Use the JSON library.

Example

>>> my_dict = {'test': {'0.2.0': {'deploy': {'some.host.com': {'outputs': [], 'inputs': []}},
   'release': {'some.git': {'outputs': [], 'inputs': []}}},
  '0.1.0': {'deploy': {'some.host.com': {'outputs': [], 'inputs': []}},
   'release': {'some.git': {'outputs': [], 'inputs': []}}}},
 'stage': {'0.1.0': {'deploy': {'stage.com': {'outputs': [], 'inputs': []}},
   'release': {'stage.git': {'outputs': [], 'inputs': []}}}}}... ... ... ... ...
>>>
>>> import json
>>> print(json.dumps(my_dict, indent=2))
{
  "test": {
    "0.2.0": {
      "deploy": {
        "some.host.com": {
          "outputs": [],
          "inputs": []
        }
      },
      "release": {
        "some.git": {
          "outputs": [],
          "inputs": []
        }
      }
    },
    "0.1.0": {
      "deploy": {
        "some.host.com": {
          "outputs": [],
          "inputs": []
        }
      },
      "release": {
        "some.git": {
          "outputs": [],
          "inputs": []
        }
      }
    }
  },
  "stage": {
    "0.1.0": {
      "deploy": {
        "stage.com": {
          "outputs": [],
          "inputs": []
        }
      },
      "release": {
        "stage.git": {
          "outputs": [],
          "inputs": []
        }
      }
    }
  }
}
0
Karl On

A bit hacky, and doesn't win any pricing for generalizing to other problems (that could be fixed with some effort though), but you could consider something like this as well.
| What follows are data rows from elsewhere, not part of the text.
{"formula": "Al0.125Ga0.875As0.5625Sb0.4375/In0.0625Ga0.9375As0.625Sb0.375 interface, strained to GaAs (001)", "xc": "ML-HSE06 with spin–orbit coupling", "estimated second layer's gap [eV]": 0.76}
{"formula": "AlP0.125As0.875/Al0.9375In0.0625P interface, strained to AlP (110)", "xc": "ML-HSE06 with spin–orbit coupling", "estimated second layer's gap [eV]": 2.18}
{"formula": "In0.6875Ga0.3125As/GaSb on GaAs0.625P0.375(001)", "xc": "ML-HSE06 with spin–orbit coupling", "estimated second layer's gap [eV]": 0.476}
{"formula": "Al0.375In0.625P/Ga0.875In0.125As interface, strained to GaAs (110)", "xc": "ML-HSE06 with spin–orbit coupling", "estimated second layer's gap [eV]": 1.11}
{"formula": "Al0.0625In0.9375P/CdSe0.375S0.625 interface, strained to InP (001)", "xc": "ML-HSE06 with spin–orbit coupling", "estimated second layer's gap [eV]": 1.72}
{"formula": "In0.1875Al0.125Ga0.6875As0.375P0.625/Ga0.0625Al0.9375P interface, strained to GaP (001)", "xc": "ML-HSE06 with spin–orbit coupling", "estimated second layer's gap [eV]": 2.22}
{"formula": "In0.25Al0.1875Ga0.5625As/Ga0.5625In0.4375P interface, strained to GaAs (001)", "xc": "ML-HSE06 with spin–orbit coupling", "estimated second layer's gap [eV]": 1.97}
{"formula": "GaP0.3125As0.6875/Al0.6875In0.3125As interface, strained to Ge (110)", "xc": "ML-HSE06 with spin–orbit coupling", "estimated second layer's gap [eV]": 1.55}
{"formula": "GaP0.375As0.625/Ga0.0625In0.9375P interface, strained to GaAs (001)", "xc": "ML-HSE06 with spin–orbit coupling", "estimated second layer's gap [eV]": 1.45}
{"formula": "AlP/In0.25Al0.75As0.375P0.625 interface, strained to GaAs (001)", "xc": "ML-HSE06 with spin–orbit coupling", "estimated second layer's gap [eV]": 2.04}
{"formula": "Al0.875Ga0.125As/AlAs0.375P0.625 on GaAs(001)", "xc": "ML-HSE06 with spin–orbit coupling", "estimated second layer's gap [eV]": 1.89}
{"formula": "InAs/In0.0625Al0.25Ga0.6875As0.4375Sb0.5625 interface, strained to InAs (001)", "xc": "ML-HSE06 with spin–orbit coupling", "estimated second layer's gap [eV]": 0.66}
{"formula": "Al0.75Ga0.25As0.4375P0.5625/Al0.125Ga0.875P on GaP(001)", "xc": "ML-HSE06 with spin–orbit coupling", "estimated second layer's gap [eV]": 2.24}
{"formula": "In0.625Al0.0625Ga0.3125P/In0.125Al0.1875Ga0.6875As on GaAs(001)", "xc": "ML-HSE06 with spin–orbit coupling", "estimated second layer's gap [eV]": 1.39}
{"formula": "InP/InSb0.125As0.875 interface, strained to InP (001)", "xc": "ML-HSE06 with spin–orbit coupling", "estimated second layer's gap [eV]": 0.164}
{"formula": "InAs/ZnTe0.9375S0.0625 interface, strained to GaAs (001)", "xc": "ML-HSE06 with spin–orbit coupling", "estimated second layer's gap [eV]": 1.49}
{"formula": "Zn0.6875Hg0.3125Se/In0.625Al0.375As0.4375P0.5625 interface, strained to In0.3125Ga0.6875As (001)", "xc": "ML-HSE06 with spin–orbit coupling", "estimated second layer's gap [eV]": 1.78}
{"formula": "GaP/Al0.5625Ga0.4375As0.3125P0.6875 on AlP(001)", "xc": "ML-HSE06 with spin–orbit coupling", "estimated second layer's gap [eV]": 2.00}
{"formula": "Ga0.875In0.125As/Ga0.0625Al0.9375P interface, strained to GaAs (110)", "xc": "ML-HSE06 with spin–orbit coupling", "estimated second layer's gap [eV]": 2.01}
{"formula": "Cd0.25Zn0.75Te/GaSb0.4375As0.5625 interface, strained to InP (001)", "xc": "ML-HSE06 with spin–orbit coupling", "estimated second layer's gap [eV]": 0.69}
{"formula": "Ge/Si0.8125Ge0.1875 on Ge0.9375Sn0.0625(110)", "xc": "ML-HSE06 with spin–orbit coupling", "estimated second layer's gap [eV]": 0.71}
{"formula": "GaAs/Ga0.5In0.5Sb interface, strained to GaAs (001)", "xc": "ML-HSE06 with spin–orbit coupling", "estimated second layer's gap [eV]": 0.241}
{"formula": "Al0.25Ga0.75As/GaAs0.625P0.375 on AlAs0.5P0.5(001)", "xc": "ML-HSE06 with spin–orbit coupling", "estimated second layer's gap [eV]": 1.84}
{"formula": "Ga0.75In0.25Sb/GaSb interface, strained to InAs0.75P0.25 (001)", "xc": "ML-HSE06 with spin–orbit coupling", "estimated second layer's gap [eV]": 0.64}
{"formula": "Cd0.6875Zn0.3125Se/In0.125Al0.8125Ga0.0625As0.5Sb0.5 interface, strained to InP (001)", "xc": "ML-HSE06 with spin–orbit coupling", "estimated second layer's gap [eV]": 1.55}
{"formula": "CdSe/Mg0.6875Cd0.3125Se interface, strained to ZnTe (001)", "xc": "ML-HSE06 with spin–orbit coupling", "estimated second layer's gap [eV]": 2.66}
{"formula": "In0.1875Al0.625Ga0.1875N/ZnO interface, strained to ZnO (10−10)", "xc": "ML-HSE06 with spin–orbit coupling", "estimated second layer's gap [eV]": 2.56}
{"formula": "GaSb/Cd0.75Mg0.25S0.5Se0.5 on GaSb(001)", "xc": "ML-HSE06 with spin–orbit coupling", "estimated second layer's gap [eV]": 1.99}
{"formula": "In0.1875Ga0.8125As0.25Sb0.75/In0.1875Ga0.8125As0.625Sb0.375 interface, strained to InAs (001)", "xc": "ML-HSE06 with spin–orbit coupling", "estimated second layer's gap [eV]": 0.279}
{"formula": "In0.5625Ga0.4375As/In0.3125Al0.6875As on InP(001)", "xc": "ML-HSE06 with spin–orbit coupling", "estimated second layer's gap [eV]": 1.71}
{"formula": "Al0.6875Ga0.3125P0.25Sb0.75/AlSb interface, strained to InP (001)", "xc": "ML-HSE06 with spin–orbit coupling", "estimated second layer's gap [eV]": 1.07}
{"formula": "In0.125Ga0.875As0.1875Sb0.8125/AlSb0.9375As0.0625 interface, strained to GaSb (001)", "xc": "ML-HSE06 with spin–orbit coupling", "estimated second layer's gap [eV]": 1.50}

It will print a result that is much more compact than the json format:

d = {'test': {'0.2.0': {'deploy': {'some.host.com': {'outputs': [], 'inputs': []}},
   'release': {'some.git': {'outputs': [], 'inputs': []}}},
  '0.1.0': {'deploy': {'some.host.com': {'outputs': [], 'inputs': []}},
   'release': {'some.git': {'outputs': [], 'inputs': []}}}},
 'stage': {'0.1.0': {'deploy': {'stage.com': {'outputs': [], 'inputs': []}},
   'release': {'stage.git': {'outputs': [], 'inputs': []}}}}}

print(pd.DataFrame({
    (i,j, k, l, m): str(d[i][j][k][l][m])
    for i in d.keys() 
    for j in d[i].keys() 
    for k in d[i][j].keys() 
    for l in d[i][j][k].keys() 
    for m in d[i][j][k][l].keys()
}, index = [0]
).T